Photos and Background on NYC IMC

“We’re here acknowledging the life of a prophet and a saint,” said Frank Morales, an Associate Pastor at St. Mark’s and a veteran Lower East Side activist. “Over the years, I saw him go from a being a very heart-on-his-sleeve kind of guy to someone who was a very centered and wise-beyond-his-years person.”

The slideshow, which featured scores of family photos, left many in tears as it showed Brad’s life unfold from a playful little boy growing up in an affluent Chicago suburb to a playful, easygoing adult who refused to turn his eyes away from injustice and oppression anywhere in the world.

“You gave names and faces to the big body counts,” said his close friend Dyan Neary, who traveled with him in recent years throughout South America.

Brad, 36, was killed by paramilitaries who fired into a crowd while he was filming protests against the much-despised governor of the southern Mexican state of Oaxaca.

Throughout the ceremony, friends wove together the various strands of his adult life—from student of Allan Ginsberg at the Jack Kerouac School of Disembodied Poetics in Boulder, Colorado to his frontline activism in the old-growth forests of the Pacific Northwest and the squatter and community garden struggles on the Lower East Side to his work with Indymedia.

Tears turned to laughter when video footage was shown in which Brad (who could clean out anyone’s refrigerator) stood on the side of a highway trying to compose a haiku to hold aloft for passing motorists before finally giving up and trying to scrawl “84 East” on a piece of cardboard, which somehow came out as “84 Eat”.

The final reading of the ceremony was done by Andy Stern who narrated Brad’s last dispatch from Oaxaca on Oct. 16 where he describes spending the night with the friends and family of a local activist who was shot dead by local paramilitaries while standing guard at a barricade. “One more death—one more martyr in a dirty war,” Andy read aloud. “One more time to cry and hurt—one more time to know power and its ugly head—one more bullet cracks the night—one more night at the barricades—some keep the fires—others curl up and sleep—but all of them are with him as he rests one last night at his watch.”

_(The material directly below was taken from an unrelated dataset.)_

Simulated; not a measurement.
{"formula": "Cu3N", "space_group": "Pm-3m", "property": "relaxed structure and ground state", "method": {"name": "rev-vdW-DF2", "program": "VASP 6.6.1", "in_general": "The crystal is relaxed with density functional theory in VASP, a plane-wave PAW code, using rev-vdW-DF2, a nonlocal van der Waals functional, with spin. DFT starts from a learned potential's guess (PET-MAD or PET-OMat) where that lies near the starting structure, and from the starting structure too where the guess goes far. A few collinear magnetic orders are tried wherever a moment survives, and the relaxation keeps the starting symmetry unless such an order lowers it. All this is at 0 K, for perfectly ordered crystals, without zero-point energy, spin–orbit coupling or a Hubbard U. VASP gives the energies, forces and stresses, and our own optimiser moves the atoms and the cell, with the stress corrected for the finite cutoff."}, "values": {"volume_Å3_per_atom": 13.81, "density_g_per_cm3": 6.15, "formation_energy_eV_per_atom": 0.252, "band_gap_eV": 0.24, "least_direct_gap_eV": 0.77, "magnetic_order": "none"}, "structure": {"cell": {"a": 3.809}, "sites": [["Cu", "3c", 0, 0.5, 0.5], ["N", "1b", 0.5, 0.5, 0.5]], "relaxed_in": "rev-vdW-DF2", "starting_structure": "a measured one from the Crystallography Open Database", "before_relaxation": {"space_group": "Pm-3m", "cell": {"a": 3.814}, "sites": [["Cu", "3c", 0, 0.5, 0.5], ["N", "1b", 0.5, 0.5, 0.5]]}}, "measured": ["Measured at an unlisted temperature: a = 3.814 Å (Zachwieja and Jacobs, Journal of the Less-Common Metals 161, 175, 1990; COD 1536894). The relaxed volume is 0.4% smaller."], "notes_on_the_results": {"notes": ["Relaxed Cu₃N: space group Pm-3m, 4 atoms in the primitive cell, 13.81 Å³ per atom, 6.15 g/cm³", "Neighbours: Cu has 2 N at 1.90 Å (180° apart) and 8 Cu at 2.69 Å. N has 6 Cu at 1.90 Å [NCu₆ octahedron].", "Formation energy: 0.252 eV per atom, from fcc Cu (space group Fm-3m) and N₂ molecules.", "Magnetism: no moments survive from a start with parallel spins.", "Band gap (rev-vdW-DF2): 0.24 eV, indirect, from R to M. The least direct gap is 0.77 eV, at a point near k = (0.5, 0.5, 0.25). Here k is in the reciprocal axes of the conventional cell."]}, "run_times": {"this_calculation": ["VASP, rev-vdW-DF2 single point, 2 runs (4 atoms): 12 s (5×5×5 k-mesh, spin-polarised, light settings) and 19 s (500 k-points) on 16 vCPUs (AMD EPYC).", "The learned potential PET-OMat, finite-difference Hessian to precondition DFT's relaxation (4 atoms): 8 s on 4 vCPUs (Intel Xeon).", "VASP, rev-vdW-DF2 relaxation (4 atoms, 5×5×5 k-mesh, 3 steps): 22 s on 16 vCPUs (AMD EPYC).", "VASP, rev-vdW-DF2 single point with band energies (4 atoms, 500 k-points, bands at 99 k-points): 26 s on 16 vCPUs (AMD EPYC).", "Together these used 22 vCPU-minutes."]}}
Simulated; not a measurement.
{"material": "Fd-3m C(100) on P-6m2 WC(10-10)", "what": "A dielectric film's permittivity, and the inverse capacitance of its ideal interface, calculated in r²SCAN+rVV10", "check_against_measurements": "The interface capacitance from this method failed its check against measurements, so it is only an ideal, abrupt interface's and shouldn't be taken for a real device's. On six measured capacitors it did worse than guessing, being about 60 m²/F too low for two of amorphous Al₂O₃, for which sapphire stood in, and from 7 too low to 9 too high for the others. The permittivities were far better than guessing, but also missed the bars that were set beforehand: the static one through a few crystals with soft modes, and the electronic one narrowly.", "cell": {"method": "Both lattices are from r²SCAN+rVV10 in VASP, and the electrode is strained to fit the film. This is the pair's smallest fit, whose faces needn't be those that would grow. The learned potential PET-MAD, with D3's dispersion, relaxed 32 placings and chose the endings and how the two lie. r²SCAN+rVV10 in our DFT code then relaxed the stack to 0.01 eV/Å, within any symmetry that it nearly had, and with the electrode's last 3 Å held where that potential left it. The DFT runs have no spin. It wasn't searched for unstable modes, and nothing tests whether the two would react.", "film": {"bulk_lattice_lengths_A": [3.559, 3.559, 3.559], "atoms": 130, "thickness_between_outer_atoms_A": 21.5, "plane_at_the_interface_before_relaxing": "5 C"}, "electrode": {"bulk_lattice_lengths_A": [2.905, 2.905, 2.833], "atoms": 32, "thickness_between_outer_atoms_A": 8.4, "plane_at_the_interface_before_relaxing": "4 C", "strain_in_the_plane": "−0.7% and −3.1%"}, "shortest_distance_across": "1.43 Å, from the electrode's C to the film's C"}, "warnings": ["Hydrogen closes the film's outer face."], "definitions": "The permittivity is along the film's normal. For a film of thickness t, 1/C per area is t/(ε ε₀) plus this one interface's inverse capacitance, and a capacitor's other interface adds its own. t counts from where the film would begin if all its atoms had the density of its middle, and each Å by which that plane is moved into the film adds 11.29/ε m²/F. A negative value only means that the film acts thinner than t. The added oxide thickness is the same quantity in Å of SiO₂. The electrode's imperfect screening is included. A small part of that, the Fermi level's rise within its bands, was worked out from its levels outside the program. Here t counts from 0.83 Å above the electrode's highest atom. Our DFT code's own output counts t from the input's dielectric_boundary, midway between the two sides, and lacks that small part, so it prints another value.", "with_relaxed_ions": {"method": "r²SCAN+rVV10, on 5×5 k-points with 0.15 eV of Gaussian smearing. A charged sheet over the film draws in 3×10¹² electrons per cm², and the values come from a straight line through the potential's change in the film. The ions relax in its field, at 0 K, with the film free along its normal and in shear but clamped in its plane. Constant forces cancel those that the first relaxation left.", "program": "Our DFT code (PAW, 500 eV)", "known_error": "The permittivity was a median of 4% from measurements at room temperature, on 39 crystals, but four of the five measured above 30 came out 18 to 110% too high. The inverse capacitance failed its check, and in trials on about 40 stacks a thicker film, a tighter relaxation or an electrode's finer k-mesh moved it by up to 0.8 m²/F, but for one that then fell into another structure.", "errors_from_the_lines_bend_and_any_leak_alone": {"permittivity": 0.02, "inverse_capacitance_m2_per_F": 0.09}, "static_permittivity": 5.8, "inverse_interface_capacitance_m2_per_F": -1.7, "added_oxide_thickness_A": -0.6}, "with_frozen_ions": {"method": "r²SCAN+rVV10, on 5×5 k-points with 0.15 eV of Gaussian smearing. A charged sheet over the film draws in 3×10¹² electrons per cm², and the values come from a straight line through the potential's change in the film. The ions are frozen.", "program": "Our DFT code (PAW, 500 eV)", "known_error": "The permittivity was 5% too high on average, against 36 measured crystals. This inverse capacitance wasn't compared with measurements. A k-mesh twice as fine moved it by up to 0.3 m²/F on ten electrodes. VASP repeated it within 0.5 on five of the six stacks that had a value in both codes.", "errors_from_the_lines_bend_and_any_leak_alone": {"permittivity": 0.02, "inverse_capacitance_m2_per_F": 0.09}, "electronic_permittivity": 5.8, "inverse_interface_capacitance_m2_per_F": -1.3, "added_oxide_thickness_A": -0.5}, "bulk_crystal": {"method": "The dielectric response of the film's bulk crystal in r²SCAN+rVV10, along the film's normal, at 0 K and in a fixed cell", "program": "our DFT code", "known_error": "Against measurements, the electronic value was 5% too high on average (41 crystals). The static one was a median of 5% off (43), but up to 60% too high where a mode is soft, and over three times too high in rutile.", "pressure_at_this_lattice_GPa": -0.5, "static_permittivity": 5.79, "electronic_permittivity": 5.79}, "structure": {"about": "As relaxed above. The first 130 atoms are the film's.", "cell_in_the_plane_A": [[2.516, 5.033], [-5.033, 2.516]], "symbols": "C C C C C C C C C C C C C C C C C C C C C C C C H H C C C C C C C C C C C C C C C C C C C C C C C C H H C C C C C C C C C C C C C C C C C C C C C C C C H H C C C C C C C C C C C C C C C C C C C C C C C C H H C C C C C C C C C C C C C C C C C C C C C C C C H H W C W C W C W C W C W C W C W C W C W C W C W C W C W C W C W C", "positions_A": "-2.65 3.78 36.10; -2.50 2.52 35.26; -1.25 2.52 34.36; -1.25 3.78 33.47; -2.51 3.78 32.58; -2.51 2.52 31.69; -1.25 2.52 30.80; -1.25 3.78 29.91; -2.51 3.78 29.02; -2.51 2.52 28.13; -1.26 2.52 27.24; -1.26 3.78 26.36; -2.51 3.78 25.47; -2.51 2.52 24.58; -1.26 2.52 23.69; -1.26 3.78 22.80; -2.51 3.78 21.91; -2.51 2.53 21.02; -1.26 2.52 20.13; -1.25 3.77 19.24; -2.49 3.78 18.36; -2.50 2.48 17.47; -1.29 2.48 16.47; -1.79 3.88 15.72; -3.65 3.78 36.37; -2.27 3.78 37.13; -2.65 6.30 36.10; -2.50 5.04 35.26; -1.25 5.04 34.36; -1.25 6.30 33.47; -2.51 6.30 32.58; -2.51 5.04 31.69; -1.25 5.04 30.80; -1.25 6.30 29.91; -2.51 6.30 29.02; -2.51 5.04 28.13; -1.26 5.04 27.24; -1.26 6.30 26.36; -2.51 6.30 25.47; -2.51 5.04 24.58; -1.26 5.04 23.69; -1.26 6.30 22.80; -2.51 6.30 21.91; -2.51 5.04 21.02; -1.25 5.04 20.13; -1.25 6.30 19.25; -2.51 6.32 18.38; -2.50 5.10 17.52; -1.31 5.10 16.55; -1.26 6.43 15.69; 1.39 3.78 36.38; -2.27 6.30 37.13; -0.14 1.26 36.10; -5.02 2.52 35.26; -3.77 2.52 34.36; -3.77 3.78 33.47; 0.00 1.26 32.58; 0.00 0.01 31.69; -3.77 2.52 30.80; -3.77 3.78 29.91; 0.00 1.26 29.02; 0.00 0.01 28.13; -3.77 2.52 27.24; -3.77 3.78 26.36; 0.00 1.26 25.47; 0.00 0.01 24.58; -3.77 2.52 23.69; -3.77 3.78 22.80; 0.00 1.26 21.91; 0.00 0.00 21.02; -3.77 2.53 20.13; -3.77 3.78 19.23; -0.02 1.27 18.33; 0.00 0.01 17.47; -3.76 2.56 16.60; -3.39 3.80 15.81; -1.13 1.26 36.38; 0.24 1.26 37.13; -0.14 3.78 36.10; 0.01 2.52 35.26; -3.77 5.04 34.36; 1.26 3.78 33.47; 0.00 3.78 32.58; 0.00 2.52 31.69; -3.77 5.04 30.80; 1.26 3.78 29.91; 0.00 3.78 29.02; 0.00 2.52 28.13; 1.26 2.52 27.24; 1.26 3.78 26.36; 0.00 3.78 25.47; 0.00 2.52 24.58; 1.26 2.52 23.69; 1.26 3.78 22.80; 0.00 3.78 21.91; 0.00 2.52 21.02; 1.26 2.52 20.12; 1.25 3.79 19.24; -0.01 3.77 18.33; 0.00 2.52 17.41; -3.71 5.03 16.61; 1.26 3.68 15.71; -1.13 3.78 36.38; 0.24 3.78 37.13; -0.14 6.30 36.10; 0.01 5.04 35.26; 1.27 5.04 34.36; -1.25 1.26 33.47; -2.51 1.26 32.58; 0.00 5.04 31.69; 1.26 5.04 30.80; -1.25 1.26 29.91; 0.00 6.30 29.02; 0.00 5.04 28.13; 1.26 5.04 27.24; -1.26 1.26 26.36; 0.00 6.30 25.47; 0.00 5.04 24.58; 1.26 5.04 23.69; -1.26 1.26 22.80; 0.00 6.30 21.91; 0.00 5.04 21.02; 1.26 5.04 20.13; -1.26 1.26 19.24; 0.01 6.28 18.35; -0.02 5.01 17.44; 1.23 4.97 16.54; -1.16 1.12 15.68; -1.13 6.30 36.37; -2.27 1.26 37.13; -2.50 3.22 6.00; -1.87 1.33 6.77; -1.24 2.59 8.47; -3.13 1.96 9.33; -2.51 3.22 11.02; -1.86 1.34 11.84; -1.22 2.58 13.46; -3.19 1.80 14.39; 0.02 1.96 6.00; -4.38 2.59 6.77; -3.76 3.85 8.47; -0.61 0.70 9.33; 0.03 1.95 11.01; -4.39 2.58 11.91; -3.75 3.84 13.61; -0.63 0.82 14.39; -1.24 5.73 6.00; -0.61 3.85 6.77; 0.02 5.10 8.47; -1.87 4.48 9.33; -1.25 5.74 11.01; -0.61 3.84 11.83; 0.05 5.11 13.45; -1.78 4.35 14.26; 1.28 4.47 6.00; -3.13 5.10 6.77; -2.50 6.36 8.47; 0.65 3.22 9.33; 1.29 4.47 11.01; -3.12 5.10 11.91; -2.50 6.36 13.61; 0.67 3.35 14.41"}, "run_times": ["structure search with the learned potential PET-MAD and D3 (162 atoms): 684 s on 16 vCPUs (AMD EPYC).", "r²SCAN+rVV10 relaxation of the stack in our DFT code (162 atoms): 302 s on 32 vCPUs (AMD EPYC).", "r²SCAN+rVV10 gating of the stack with frozen ions in our DFT code (162 atoms): 539 s on 16 vCPUs (AMD EPYC).", "r²SCAN+rVV10 gating of the stack with relaxed ions in our DFT code (162 atoms): 799 s on 32 vCPUs (AMD EPYC).", "r²SCAN+rVV10 dielectric response of the bulk crystal in our DFT code (2 atoms): 11 s on 16 vCPUs (AMD EPYC)."]}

Besides Andy and Dyan, at least 27 other present and past members of NYC Indymedia were on hand including Amy, Ana, Andrew, Bennett, Brandon, Chris, Dan, Erin, Erin, Firefly, Fritz, Jeanne, Ida, Jed, Jim, John, Josh, Kat, Kevin, Kevin, Lauren, Mike, Patty, Priya, Sam, Tahira and Tarikh. Members of Houston, Rochester and Danbury, CT. IMCs were also present.

The Hungry March Band lead the crowd out of the church and into the cobble-stoned front courtyard where people were able to nourish themselves from a heaping table full of dumpster score—pastries, muffins, hummus, loaves of dense whole wheat bread, two chocolate cakes, four cartons of premium not-from-concentrate orange juice and baskets of fruit overflowing with apples, oranges and bananas.

The Procession

A raucous funeral procession ensued as the crowd followed the Hungry March Band on a winding tour of the Lower East Side. Confused onlookers watched as the crowd roared by chanting “Brad Will, Presente”. A single cop car with flashing lights followed behind.

The procession passed the site of the former at 537-39 E. 5th St. that was demolished in Feb. 1997 despite Brad’s dramatic rooftop stand in the face of a city wrecking ball. The crowd also visited the former site of Esperanza Garden on 7th St. where Brad and others fought to stave off city bulldozers intent on clearing the land for real estate developers.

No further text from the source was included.